On view from October 8 to November 8th, the show brings together Claire Nicolet, Iris Marchand, Jacques Merle, Aran Quinn, and Shishi San. For the past three years, our program has centered on figurative painting. With this exhibition, we set out to expand those boundaries by inviting artists working in mediums new to us. What connects them is a shared commitment to figuration in its broadest sense—whether through figures, landscapes, objects, or fragments of daily life—and a refusal of realism in favor of imagination.
Brussels-based Shishi San works with tufting, embroidery, and crochet, turning textiles into sculptural forms. Her wool vases and tapestries bring craft into the realm of contemporary art, mixing bright colors and floral motifs with a sense of play and monumentality.
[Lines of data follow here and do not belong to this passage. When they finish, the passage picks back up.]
Nb5Co9Ag3N2 [I4_1/amd] was studied in ML-DFT-r2SCAN, where its ρλ along the worst axis equals 65 ×10⁻¹⁶ Ω m².
InSiPt2Rh9 [Pmm2] was studied in ML-DFT-r2SCAN, where its K/μ equals 2.62.
Ho2Al9 [P2_1/c] was studied in ML-DFT-r2SCAN, where its vib. free energy (600 K) equals -122 meV/atom.
Within ML-r2SCAN+rVV10, BaSn2O3 [Pnna] is found to have a valence-band separation Ev1 − Ev2 of 0.127 eV.
Ta14NbRu [Cmmm] was studied in ML-DFT-r2SCAN, where its C12 equals 163 GPa.
Within ML-DFT-r2SCAN, Na2ThFe4Si2P2 [Pmmm] is found to have a cohesive energy of 4.31 eV per atom.
Ni15N28 [P1] was studied in ML-r2SCAN+U, where its ν equals 0.267.
Within ML-DFT-HSE06, Li2Mg3SnP4 [Cm] is found to have a predicted Eg (direct) of 1.40 eV.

Claire Nicolet anchors the exhibition with landscapes that hover between reality and reverie. Plants, trees, and skies are heightened into presence, often through restrained, monochrome palettes. Whether on paper or canvas, her works transform familiar environments into scenes that feel immediate yet otherworldly.
Jacques Merle draws portraits that balance intimacy and theater. Often centered on archetypal figures such as centaurs, angels, and sirens, and inspired by tapestry traditions and mythology, his delicate lines place them in dreamlike worlds that suggest moments of transition, vulnerability, and stories left untold.
Originally trained in illustration and animation, Aran Quinn now works in ceramics. His stoneware figures, couples, and creatures balance heaviness with humor, often slipping in playful details like a devil riding a snail. His clay forms feel at once raw, sensual, and direct.
Marseille-based Iris Marchand works across painting, sculpture, and ceramics. Using materials like cardboard, fabric, and gesso, she builds layered surfaces where faces, bones, and gestures appear like fragments or relics. Her work feels like an excavation, pulling the present into focus through rough, tactile forms.
Together, these five artists show how figuration can be rebuilt across mediums: clay, pigments, fluff, fabric, and line. Each treats material not as a limit but as an opening, transforming what is seen into something felt and imagined.